First, the voice and perspective make the narrator jump off the page. Here's a great example:

"This is what Siobahn says is called a rhetorical question. It has a question mark at the end, but you are not meant to answer it because the person answering it already knows the answer. It is difficult to spot a rhetorical question."

And here's another:

"I think [metaphor] should be called lie because a pig is not like a day and people do not have skeletons in their cupboards. And when I try and make a picture of the phrase in my head it just confuses me because imagining an apple in someone's eye doesn't have anything to do with liking someone a lot and it makes you forget what the person was talking about."

The autistic narrator's struggles with any nonliteral use of language (including metaphor, irony, sarcasm, etc.) reminded me much of Jonathan Safran Foer's narrator in Everything Is Illuminated, who simply can't seem to grasp the nuance of idiom in English, his second language. This risky style makes both books incredibly compelling, but, for me, it also makes both books ultimately a little disappointing, perhaps inevitably.

In all, Haddon does a remarkable job of maintaining this difficult device without it becoming too forced or tiresome. (However, I was glad that the book was short. I'm not sure how much longer it could stay fresh and interesting.) This unique voice and perspective provides an interesting access to the story and naturally highlights significant developments in the plot, which might otherwise have slipped right by unnoticed.

The downside of this perspective is that it is heartbreaking to spend a whole book with a character who can't actually feel (or at least express) the emotions that I, as a reader, require for a completely satisfying story. Though there is some resolution at the end of the book, I couldn't help feel the disconcerting paradox that a) the narrator never authentically feels or understands the motivations of the people who love him (or even what love itself is, aside from protection and providing food) or his own emotional response to problems that befall him and his family, and yet b) he is obviously affected by these complex issues, yet he never really comes to terms with them.

In the end, I felt the most empathy for the boy's father, who feels the weight of everything enough for both him and his son. I'm sure I'm not explaining this well at all. As I say, perhaps this dissatisfaction is inevitable, given the structure of the book. Perhaps it's built into the book to show how hard autism is on the families. I guess I just wanted, just once, to hear the narrator be able to say, "That made me feel sad." That would have been enough resolution for me.

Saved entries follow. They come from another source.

Computed values

At the LDA on r²SCAN+rVV10 geometries level, a free-standing Hf<sub>0.5</sub>Zr<sub>0.5</sub>O<sub>2</sub> slab (parent phase: polar orthorhombic Pca21, orientation: (110), cation layers: 8) (polar axis c, Hf and Zr in alternate planes, with 5 H2O taken up on each face per 37 Å² cell) (remark: the same calculation in r2SCAN+rVV10 missed its lab check) shows a surface energy (mean of both faces, relative to the crystal and free H2O at 0 K) of -1.61 J m⁻² and an integral adsorption energy per H<sub>2</sub>O, starting from the uncovered film (negative for exothermic uptake) of -1.560 eV.

At the one-shot HSE06 on r²SCAN+rVV10 orbitals and geometries level, a slab model of the monoclinic HfO<sub>2</sub> (111) surface (P21/c, free-standing, 5 cation layers) (with 1 H2O taken up on each face per 49 Å² cell) (remark: the same calculation in r2SCAN+rVV10 missed its lab check) shows a surface energy (mean of both faces, relative to the crystal and free H2O at 0 K) of 0.84 J m⁻² and an integral adsorption energy per H<sub>2</sub>O, starting from the uncovered film (negative for exothermic uptake) of -1.562 eV.

According to optB88-vdW//rev-vdW-DF2, the (10-11) surface plane of NbSi<sub>2</sub> (niobium disilicide) (P6<sub>4</sub>22) (outer planes as cut: Nb/NbSi/Si/Si at depths of 0.0/0.6/1.1/1.7 Å) (remark: not checked against measurements) has a surface energy (at mid-range chemical potentials) of 2.76 J m⁻².

According to RPBE//rev-vdW-DF2, the (103) surface of VAl3 (I4/mmm) (outer planes as cut: Al/V/Al/Al at depths of 0.0/0.6/1.1/1.7 Å, axes: 3.8 × 3.8 × 8.3 Å) (remark: not checked against measurements) has a surface energy (at mid-range chemical potentials) of 2.12 J m⁻².

At the r²SCAN+rVV10 level, a free-standing (100) film of 10 cation layers cut from α-PbO2-type (Pbcn) TiO2 (indexed on a 4.5 × 5.5 × 4.9 Å cell, bare) (remark: not checked against measurements) shows a surface energy (mean of both faces) of 1.73 J m⁻² and an abs. face-to-face vacuum-level offset of 0.00 eV.

According to rev-vdW-DF2, the (100) surface of IrSi (Pnma) (outer planes as cut: Si/Ir2/Si/Si at depths of 0.0/1.0/2.0/2.8 Å, axes: 5.6 × 3.3 × 6.3 Å) (remark: not checked against measurements) has a surface energy of 2.72 J m⁻².

At the r²SCAN+rVV10 level, a freestanding (101)-oriented tetragonal ZrO<sub>2</sub> (P42/nmc) thin film with a thickness of 5 cation layers (indexed on a 3.6 × 3.6 × 5.2 Å cell, with 4 × (O added as a peroxide) on each face per 45 Å² cell) (remark: not checked against measurements) shows a surface energy (mean of both faces, relative to the crystal and free O2 at 0 K) of 2.12 J m⁻², a total energy referenced to the bulk monoclinic (P21/c) crystal and isolated O<sub>2</sub> molecules at T = 0 K of 662.2 meV per cation, a relative energy of the parent bulk polymorph, referenced to bulk monoclinic P21/c of 60.9 meV per cation, an energy to add oxygen from O<sub>2</sub> to the adsorbate-free film as peroxide, per added atom (negative if downhill) of 0.467 eV, an abs. face-to-face vacuum-level offset of 0.14 eV and a shift in bulk-based ionization potential from the bare-slab value (averaged over both surfaces) of 0.38 eV.

According to r²SCAN+rVV10 on rescaled PBEsol geometries, the (0001) surface plane of Ru (elemental ruthenium) (P6<sub>3</sub>/mmc) (unreconstructed) (remark: not checked against measurements) has a surface energy of 3.18 J m⁻².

A final aside: after the narrator states early on in the book that "this is a murder mystery novel," I was mildly disappointed a few pages later to discover that it actually was not a murder mystery novel. Of course, my reaction isn't really a criticism of the book. For the most part, after I realized what was going on, I liked the precedent that this deception set and was happy to be led by the narrator throughout the rest of the book, even if (perhaps especially because) he couldn't be trusted to give me the whole story.

Rating: 5 stars
Summary: The Inner Life of An Autistic Character
Review: This was a fabulous book. As you probably already know, it's a novel narrated by an autistic teenage boy. The choice of point of view here is wonderful, and I found it refreshing to be drawn into his mind, which is supremely logical and literal, and to see how he dealt with messy human relationships, emotional situations and the chaotic world. Even though I have only rudimentary knowledge of autism, I think the story helped me undertand it slightly better after experiencing the "inner life" of the autistic narrator for 200 pages or so. Overall, this was a short, entertaining, insightful light read, which moved along quickly (I finished it about a day). I highly recommend it.